The rumors are true, Oklahoma and Texas are planning to leave the Big 12 for the SEC. What does this mean for the future of the Big 12?

IRVING, Texas — The Thursday rumors are true as multiple reports on Friday indicate that the University of Oklahoma and University of Texas are planning to tell the Big 12 their intentions to leave the conference for the Southeastern Conference.

While it's not a done deal yet, and reportedly wouldn't happen fully until 2025, this move will send shockwaves throughout the college sports landscape and it won't just change the SEC, it's going to change everything.

On Friday's Locked On Today podcast, WFAA sports anchor and reporter Mike Leslie joined Peter Bukowski to talk about the benefits of going to the SEC for Texas and Oklahoma and what it means for the Big 12 conference.

SUBSCRIBE: The Locked On Today podcast hosted by Peter Bukowski gets you caught up each morning on the biggest stories in sports without taking up your free time. Listen here.

Is the Big 12 dead without Texas and OU?

Leslie said that if this is the way things are going to go with Texas and Oklahoma leaving for the SEC, the remaining eight teams in the Big 12 will go elsewhere.

"Without Oklahoma and Texas, the Big 12 is dead," Leslie said. "There is no Big 12 at that point. There's no money to be made in a league that doesn't include these two teams."

Reports have already surfaced that Kansas has been in communication with the Big 10 conference and the dominoes are likely to keep falling on that front. 

Leslie said this realignment news isn't exactly shocking, especially for the Big 12 after the Texas A&M and Missouri defection nearly a decade ago.

"When this happened the last time around, it was clear that another round of this is imminent at some point," Leslie said. "And now here we are, the Big 12 TV contracts are getting close to their finish. It makes sense that now is about the time that these big name programs are starting to look at, 'OK what is our next move?' If there's one constant in college athletics, it is that you have to change in order to survive. UT and OU looked at the writing on the wall and said, 'alright we need to figure out what our next power play is' and this is it."
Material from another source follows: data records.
Relaxed structures from a DFT study of the gas-phase protolysis RhF6 + HI → RhF5I + HF

They can include metastable forms and fragments. Learned potentials proposed many of the starting structures.

A free molecule (5 F, 1 I and 1 Rh atoms, doublet), relaxed in ωB97X-D3(BJ):
7
pbc="F F F"
Rh -0.156 0.033 0.047
F -0.261 1.053 -1.454
F 0.488 1.504 0.997
F -0.726 -1.452 -0.927
F -1.871 0.405 0.56
F 0.167 -1.034 1.483
I 2.359 -0.51 -0.706

A free molecule (5 F, 1 I and 1 Rh atoms, quartet), relaxed in ωB97X-D3(BJ):
7
pbc="F F F"
Rh -0.151 0.032 0.053
F -0.443 1.026 -1.498
F 0.559 1.5 0.858
F -0.651 -1.478 -0.827
F -1.845 0.388 0.642
F 0.204 -0.981 1.58
I 2.327 -0.486 -0.807

An intermediate (6 F, 1 H, 1 I and 1 Rh atoms, quartet), relaxed in ωB97X-D3(BJ):
9
pbc="F F F"
Rh -0.275 -0.189 0.053
F -0.131 -0.869 -1.947
F -0.114 0.294 1.89
F 0.776 1.415 -0.374
F -1.776 0.885 -0.024
F -1.205 -1.71 0.455
F 1.357 -1.168 -0.11
I 0.669 2.624 1.717
H 0.699 -1.282 -1.66

The reactants' complex (6 F, 1 H, 1 I and 1 Rh atoms, quartet), relaxed in ωB97X-D3(BJ):
9
pbc="F F F"
Rh 0.094 0.75 -0.513
F 0.182 -0.328 -1.967
F -0.013 1.642 1.062
F 1.156 2.019 -1.272
F -1.389 1.611 -1.169
F -1.029 -0.637 0.32
F 1.608 -0.18 0.192
I 0.422 -2.126 1.5
H -1.03 -2.752 1.847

Are other SEC teams happy about this news?

At least one school is obviously and publicly not happy with this news and that's Texas A&M. The Aggies left the SEC nearly 10 years ago so they could be the only team from Texas in the SEC. That improves recruiting immensely. But, this may throw a wrench in things at least on the football side of things.

For other SEC teams, it means higher profiles and more money. Additionally, it's going to lead to some questions about "superconferences" and the future of the NCAA as the governing body of college athletics. 
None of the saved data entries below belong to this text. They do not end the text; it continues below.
Relaxed structures: CoAl

The outermost plane of Al on both faces of a (110) film of CoAl was replaced by B, Ti or Pt. The film has 8 atoms in its cell. They relaxed, at the in-plane lattice that an earlier step gave it.

A (110) film of CoAl, about 8 Å thick, relaxed in PBE (VASP):
8
Lattice="2.851 0 0 0 4.032 0 0 0 19.048" pbc="T T F"
Al 0 2.016 6.406
Co 1.426 0 6.577
Al 0 0 8.517
Co 1.426 2.016 8.526
Co 1.426 0 10.521
Al 0 2.016 10.531
Co 1.426 2.016 12.471
Al 0 0 12.642

A (110) film of CoAl, about 8 Å thick, with B for the outermost Al, spin-polarized, relaxed in PBE (VASP):
8
Lattice="2.851 0 0 0 4.032 0 0 0 19.2333" pbc="T T F"
Co 1.426 0 6.719
B 0 2.016 7.095
Co 1.426 2.016 8.532
Al 0 0 8.607
Al 0 2.016 10.626
Co 1.426 0 10.701
B 0 0 12.138
Co 1.426 2.016 12.514

A (110) film of CoAl, about 8 Å thick, with Ti for the outermost Al, relaxed in PBE (VASP):
8
Lattice="2.851 0 0 0 4.032 0 0 0 19.2333" pbc="T T F"
Ti 0 2.016 6.438
Co 1.426 0 6.661
Co 1.426 2.016 8.543
Al 0 0 8.622
Al 0 2.016 10.611
Co 1.426 0 10.691
Co 1.426 2.016 12.572
Ti 0 0 12.795

A (110) film of CoAl, about 8 Å thick, with Pt for the outermost Al, spin-polarized, relaxed in PBE (VASP):
8
Lattice="2.851 0 0 0 4.032 0 0 0 19.2333" pbc="T T F"
Co 1.426 0 6.071
Pt 0 2.016 6.628
Al 0 0 8.246
Co 1.426 2.016 8.948
Co 1.426 0 10.286
Al 0 2.016 10.987
Pt 0 0 12.606
Co 1.426 2.016 13.162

Chris Gordy, Locked On SEC podcast: This is absolutely monumental news and a massive shakeup to the college football world as we know it...A lot of SEC fans not happy about the move including the Texas A&M Aggies. But from a power standpoint, the SEC has made the first move to a superconference."

Cole Thompson, Locked On Aggies Podcast: "Now with Texas joining, this could really drastically change things when it comes to recruiting. Texas A&M has the pitch that they're the only team in the SEC from the state of Texas and more than that, they're playing NFL-caliber talent week in and week out...this could be detrimental to Texas A&M and their success."